DOCUMENT SECTION:
┄┄┄┄┄┄

Sunday, July 17, 2005

REV: Gus Van Sant on filmmaking

Gus Van Sant's Own Private Hollywood
By DAVID EDELSTEIN, July 17, 2005, The New York Times


FOR a guy with one mainstream smash - "Good Will Hunting" - and strong ties to major stars, Gus Van Sant remains uncannily inner-directed. At 52, he still approaches movies like a graduate school conceptual artist dabbling in modes of perception. Every film, even the major-studio ones, is a potentially disastrous experiment. If you've seen his last two, "Gerry" and "Elephant," you might be puzzled or exasperated by shots that go on and on (and on), and by what seems like a perverse refusal to provide psychological explanations. Or you might be turned on by how he lets you drift through time and space, dispensing information in tiny increments and allowing you to arrange the pieces in your head.

His new film, "Last Days," which opens Friday, is the third successive work to revolve around sensational deaths in the least sensational manner imaginable. Mr. Van Sant has said that he wants to use fiction to explore what happened in cases with huge gaps in what we know. But he's going to leave gaps of his own.

"Last Days" is inspired by the final week in the life of Kurt Cobain, but its protagonist, Blake (Michael Pitt), barely manages to mumble a complete sentence and, until his last minutes, has his hair in his face. You can't see his bloody face! For long stretches, he wanders through the woods or stares into space inside his rambling, run-down estate, ignoring the parasitical hangers-on. The "text" is largely irrelevant: Ricky Jay, as a detective, tells a vaguely related tale about a (perhaps) suicidal magician, and a Yellow Pages salesman - played by a real one, Thadeus A. Thomas - shows up to deliver a pitch while Blake stares at him blankly. It's the sort of film that tests one's tolerance, yet somehow leaves an indelible impression.

The last time I met Mr. Van Sant was in 1991, at his house on a hill above Portland, Ore. He had just finished filming "My Own Private Idaho" - that bizarrely disjunctive blend of naturalistic drama (about gay prostitutes) and Shakespeare. Exhausted from the shoot, he sat on his porch with the topless Mount St. Helens in the distance, and spoke of how he hated the size of the crews on "Idaho" and the superb "Drugstore Cowboy" compared to his micro-budget (but intoxicatingly beautiful) first feature, "Mala Noche," in 1985. He talked of shedding that "apparatus," and invoked William Burroughs's essay "The Discipline of DE" - the letters stand for Do It Easy, which means performing all tasks with a mixture of absolute attention and absolute relaxation. Then he went off and made bigger and bigger movies, studio projects with even larger crews: the unwatchable "Even Cowgirls Get the Blues" (1993), the perky black comedy "To Die For" (1995), "Good Will Hunting" (1997), the shot-for-shot remake of "Psycho" (1998) and the formula feel-good flop "Finding Forrester" (2000). Now he has worked his way back to the realm of the small and the smaller, invoking nonnarrative filmmakers like Bela Tarr and Chantal Akerman and hammering out shots on the spot with his brilliantly flexible cinematographer, Harris Savides.

┄┄┄┄┄┄

TASKS TO CARRY OUT:
a) Using the article on Gus Van Sant, answer the following:
(i) Which actor plays Blake in "Last Days"?
(ii) Where was the house at which the writer met Mr. Van Sant in 1991?
(iii) Who is named as the cinematographer with whom he hammers out shots on the spot?
b) In one or two sentences, explain why, according to the article on Gus Van Sant, viewers of "Gerry" and "Elephant" might be puzzled or exasperated.
c) Decide whether each statement below agrees with the article on Gus Van Sant. Reply yes or no to each, and quote the deciding words.
(i) The Yellow Pages salesman in "Last Days" is played by a real salesman.
(ii) "Mala Noche" was made on a large budget.
(iii) The remake of "Psycho" followed the original shot for shot.

DATA:
┄┄┄┄┄┄

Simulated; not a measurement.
{"formula": "W3MoTe6Se2", "space_group": "P-6m2", "property": "relaxed structure and formation energy", "method": {"name": "r²SCAN+rVV10", "program": "our DFT code", "known_error": "On layered crystals in our tests, it missed measured formation enthalpies by 0.08 eV per atom and volumes by 1.9% on average. Its competing phases and elements may have used any of our builds. Put on one zero, their energies agreed within 0.13 meV per atom in nine of ten, but about one magnetic run in fifty ended in another state."}, "notes": ["A learned potential took the relaxation's first steps, and DFT finished it. No distortion of lower symmetry was looked for, except any that an order of spins or orbitals brings, so the crystal may be unstable against one.", "The hull is built from a list of measured and predicted phases of these elements, in the same method. Most of those were relaxed by a learned potential and then loosely by DFT, which in a few left the potential's cell as it was.", "In our tests the cohesive energies of 22 transition metals missed by 0.4 eV per atom on average, and a compound carries its elements' errors in proportion.", "A label such as W1 counts that element's sites, in the structure's order.", "The formation energy is relative to bcc W, bcc Mo, trigonal Te and trigonal Se.", "With spin–orbit coupling a gap in r²SCAN+rVV10 is usually too narrow, so it needn't be nearer the real one than the gap without."], "caution": "Some of these results are doubtful; see the notes after them.", "structure": {"cell": {"a": 3.478, "c": 27.865}, "sites": [["W", "1a", 0, 0, 0], ["W", "2h", "1/3", "2/3", 0.2572], ["Mo", "1b", 0, 0, 0.5], ["Te", "2g", 0, 0, 0.1918], ["Te", "2g", 0, 0, 0.3227], ["Te", "2h", "1/3", "2/3", 0.0654], ["Se", "2h", "1/3", "2/3", 0.4424]], "relaxed_in": "r²SCAN+rVV10", "before_relaxation": {"source": "a calculated one from the Alexandria database", "space_group": "P-6m2", "cell": {"a": 3.497, "c": 29.488}, "sites": [["W", "1a", 0, 0, 0], ["W", "2h", "1/3", "2/3", 0.2562], ["Mo", "1b", 0, 0, 0.5], ["Te", "2g", 0, 0, 0.1937], ["Te", "2g", 0, 0, 0.3187], ["Te", "2h", "1/3", "2/3", 0.0625], ["Se", "2h", "1/3", "2/3", 0.4452]]}}, "values": {"formation_energy_eV_per_atom": -0.229, "energy_above_hull_meV_per_atom": 59, "cohesive_energy_eV_per_atom": 4.53, "band_gap_eV": 0.15, "gap_is_direct": true, "least_direct_gap_eV": 0.15, "density_g_per_cm3": 8.94, "volume_Å3_per_atom": 24.33, "magnetic_order": "none", "formation_energy_with_spin_orbit_eV_per_atom": -0.205, "band_gap_with_spin_orbit_eV": 0.0, "states_at_fermi_level_with_spin_orbit_per_eV_per_atom": 0.015, "dimensions_of_bonding": 2, "is_polar": false, "nearest_neighbours_Å": {"Mo–Se": 2.57, "W–Te": 2.71}, "neighbours": {"W1 and W2": "6 Te at 2.71 Å and 6 W at 3.48 Å [WTe₆ trigonal prism]", "Mo": "6 Se at 2.57 Å [MoSe₆ trigonal prism]", "Te1, Te2 and Te3": "3 W at 2.71 Å", "Se": "3 Mo at 2.57 Å"}, "shortest_distances_of_other_pairs_Å": {"Mo–Mo": 3.48}, "lowest_mixture_of_other_formulas": [{"formula": "WTe2", "space_group": "Pmn2_1", "share_of_atoms": 0.5, "formation_energy_eV_per_atom": -0.115, "structure_is_from": "the Materials Project"}, {"formula": "MoTe2", "space_group": "P6_3/mmc", "share_of_atoms": 0.25, "formation_energy_eV_per_atom": -0.306, "structure_is_from": "the Materials Project"}, {"formula": "WSe2", "space_group": "P6_3/mmc", "share_of_atoms": 0.25, "formation_energy_eV_per_atom": -0.614, "structure_is_from": "the Materials Project"}], "energy_above_that_mixture_meV_per_atom": 59}, "notes_on_the_results": {"notes": ["The values with spin–orbit coupling rest on a further run, with no atom moved. All the others leave it out. In our tests on six compounds, our DFT code and VASP differed by 0.01 eV per atom on average in the coupling's effect on the formation energy. The states at the Fermi level that it has with the coupling are averaged over about 0.1 eV, and the mesh of k-points doesn't resolve so few.", "With a gap as narrow as this crystal's, r²SCAN+rVV10 can put the wrong valley lowest, as it does in Ge.", "Through its 6 Te, each W shares edges with 6 W. Through its 6 Se, Mo shares edges with 6 Mo.", "The strongest bonds, judged by their lengths, form layers, and the shortest contact between those is Te–Se at 3.89 Å.", "Another structure of this formula, one from the Materials Project in space group P3m1, lies 4 meV per atom above the crystal, which counts as a tie, and has nearly the same volume.", "No lower state came from starting with parallel or opposed spins.", "The band gap is direct, at K.", "With spin–orbit coupling any gap is at most 0.01 eV.", "In r²SCAN+rVV10, a gap as narrow as this crystal's is often half the real one, or less."]}, "run_times": {"relaxation_and_ground_state": ["The learned potential PET-MAD, first guess at the structure, which DFT may not use (12 atoms): 17 s on 4 vCPUs (AMD EPYC).", "Our DFT code, r²SCAN+rVV10 single point, 9 runs (12 atoms): from 9 s (49 k-points, light settings) to 32 s (216 k-points) on 4 vCPUs (AMD EPYC), summing to 2.4 min.", "Our DFT code, r²SCAN+rVV10 single point, 3 runs (24 atoms, spin-polarised, light settings): from 16 s (49 k-points) to 31 s (48 k-points) on 16 vCPUs (AMD EPYC), summing to 64 s.", "Our DFT code, r²SCAN+rVV10 relaxation, 3 runs (12 atoms): from 11 s (81 k-points, 7 steps) to 14 s (242 k-points, 2 steps) on 16 vCPUs (AMD EPYC), summing to 37 s.", "Our DFT code, r²SCAN+rVV10 single point with band energies (12 atoms, 162 k-points, bands at 62 k-points): 15 s on 16 vCPUs (AMD EPYC).", "Our DFT code, r²SCAN+rVV10 single point with band energies (12 atoms, 162 k-points, bands at 4 k-points): 23 s on 4 vCPUs (AMD EPYC).", "Our DFT code, r²SCAN+rVV10+SOC single point with band energies (12 atoms, 49 k-points, bands at 8 k-points): 15 s on 16 vCPUs (AMD EPYC).", "Our DFT code, r²SCAN+rVV10+SOC single point with density of states (12 atoms, 162 k-points, 1,296-point k-mesh for the density of states): 4.2 min on 16 vCPUs (AMD EPYC).", "Together these used 1.9 vCPU-hours."]}}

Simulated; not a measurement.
{"formula": "RhIr", "space_group": "C2/m", "property": "relaxed structure and formation energy", "method": {"name": "r²SCAN", "program": "our DFT code", "known_error": "On alloys and other crystals with few anions or none in our tests, it missed measured formation enthalpies by 0.05 eV per atom and volumes by 1.5% on average. Its competing phases and elements may have used any of our builds. Put on one zero, their energies agreed within 0.13 meV per atom in nine of ten, but about one magnetic run in fifty ended in another state."}, "notes": ["A learned potential took the relaxation's first steps, and DFT finished it. No distortion of lower symmetry was looked for, except any that an order of spins or orbitals brings, so the crystal may be unstable against one.", "The values with spin–orbit coupling rest on a further run, with no atom moved. All the others leave it out. In our tests on six compounds, our DFT code and VASP differed by 0.01 eV per atom on average in the coupling's effect on the formation energy.", "The hull is built from a list of measured and predicted phases of these elements, in the same method. Most of those were relaxed by a learned potential and then loosely by DFT, which in a few left the potential's cell as it was.", "In our tests the cohesive energies of 22 transition metals missed by 0.4 eV per atom on average, and a compound carries its elements' errors in proportion.", "The states at the Fermi level are averaged over about 0.1 eV.", "The formation energy is relative to fcc Rh and fcc Ir."], "values": {"formation_energy_eV_per_atom": 0.035, "energy_above_hull_meV_per_atom": 62, "cohesive_energy_eV_per_atom": 6.25, "band_gap_eV": 0.0, "states_at_fermi_level_per_eV_per_atom": 1.27, "unenhanced_sommerfeld_coefficient_mJ_per_K2_per_mol_of_atoms": 2.99, "density_g_per_cm3": 17.5, "volume_Å3_per_atom": 14.0, "magnetic_order": "none", "formation_energy_with_spin_orbit_eV_per_atom": 0.022, "band_gap_with_spin_orbit_eV": 0.0, "states_at_fermi_level_with_spin_orbit_per_eV_per_atom": 1.28, "dimensions_of_bonding": 3, "is_polar": false, "nearest_neighbours_Å": {"Ir–Ir": 2.67, "Rh–Rh": 2.67}, "neighbours": {"Rh": "5 Rh (1 at 2.67, 2 at 2.71 and 2 at 2.72 Å) and 7 Ir (3 at 2.70, 2 at 2.71 and 2 at 2.72 Å) [anticuboctahedron]", "Ir": "5 Ir (2 at 2.67 and 3 at 2.71 Å) and 7 Rh (3 at 2.70, 2 at 2.71 and 2 at 2.72 Å) [anticuboctahedron]"}, "lowest_mixture_of_other_formulas": [{"formula": "Rh4Ir5", "space_group": "I4/mmm", "share_of_atoms": 0.75, "formation_energy_eV_per_atom": -0.028, "structure_is_from": "OQMD"}, {"formula": "Rh2Ir", "space_group": "Immm", "share_of_atoms": 0.25, "formation_energy_eV_per_atom": -0.025, "structure_is_from": "Alexandria"}], "energy_above_that_mixture_meV_per_atom": 62}, "structure": {"cell": {"a": 9.953, "b": 2.715, "c": 4.7, "beta": 118.11}, "sites": [["Rh", "4i", 0.1233, 0, 0.4561], ["Ir", "4i", 0.3733, 0, 0.0392]], "relaxed_in": "r²SCAN", "before_relaxation": {"source": "a calculated one from the Alexandria database", "space_group": "C2/m", "cell": {"a": 10.03, "b": 2.744, "c": 4.744, "beta": 118.11}, "sites": [["Rh", "4i", 0.1231, 0, 0.4549], ["Ir", "4i", 0.3733, 0, 0.0401]]}}, "notes_on_the_results": {"notes": ["Another structure of this formula, one from the Materials Project in space group R-3m, lies 60 meV per atom below the crystal. That structure has a formation energy of −0.025 eV per atom and 14.0 Å³ per atom, and is listed with 2 atoms in its primitive cell. On its own mesh of k-points, that structure's gap is zero in r²SCAN.", "No lower state came from starting with parallel or opposed spins."]}, "run_times": {"relaxation_and_ground_state": ["The learned potential PET-MAD, first guess at the structure, which DFT may not use (4 atoms): 15 s on 4 vCPUs (AMD EPYC).", "Our DFT code, r²SCAN single point, 12 runs: from 7 s (4 atoms, 648 k-points, light settings) to 22 s (4 atoms, 648 k-points, spin-polarised, light settings) on 4 vCPUs, summing to 2.8 min.", "Our DFT code, r²SCAN single point, 5 runs (8 atoms, spin-polarised, light settings): from 10 s to 16 s (both of those: 384 k-points) on 16 vCPUs, summing to 63 s.", "Our DFT code, r²SCAN relaxation, 2 runs (4 atoms, 5 steps): 5 s (768 k-points) and 19 s (3,840 k-points) on 16 vCPUs (AMD EPYC).", "Our DFT code, r²SCAN single point with band energies (4 atoms, 972 k-points, bands at 986 k-points): 8 s on 16 vCPUs (AMD EPYC).", "Our DFT code, r²SCAN single point with density of states (4 atoms, 2,916 k-points): 13 s on 16 vCPUs (AMD EPYC).", "Our DFT code, r²SCAN+SOC single point with density of states (4 atoms, 2,916 k-points): 38 s on 16 vCPUs (AMD EPYC).", "Together these used 51 vCPU-minutes."]}}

┄┄┄┄┄┄

TASK-BY-TASK OUTPUTS:
a)
(i) Michael Pitt.
(ii) On a hill above Portland, Ore.
(iii) Harris Savides.

b) They might be puzzled or exasperated by shots that go on and on, and by what seems like a perverse refusal to provide psychological explanations.

c)
(i) Yes: "a Yellow Pages salesman - played by a real one, Thadeus A. Thomas".
(ii) No: "his micro-budget (but intoxicatingly beautiful) first feature, "Mala Noche,"".
(iii) Yes: "the shot-for-shot remake of "Psycho" (1998)".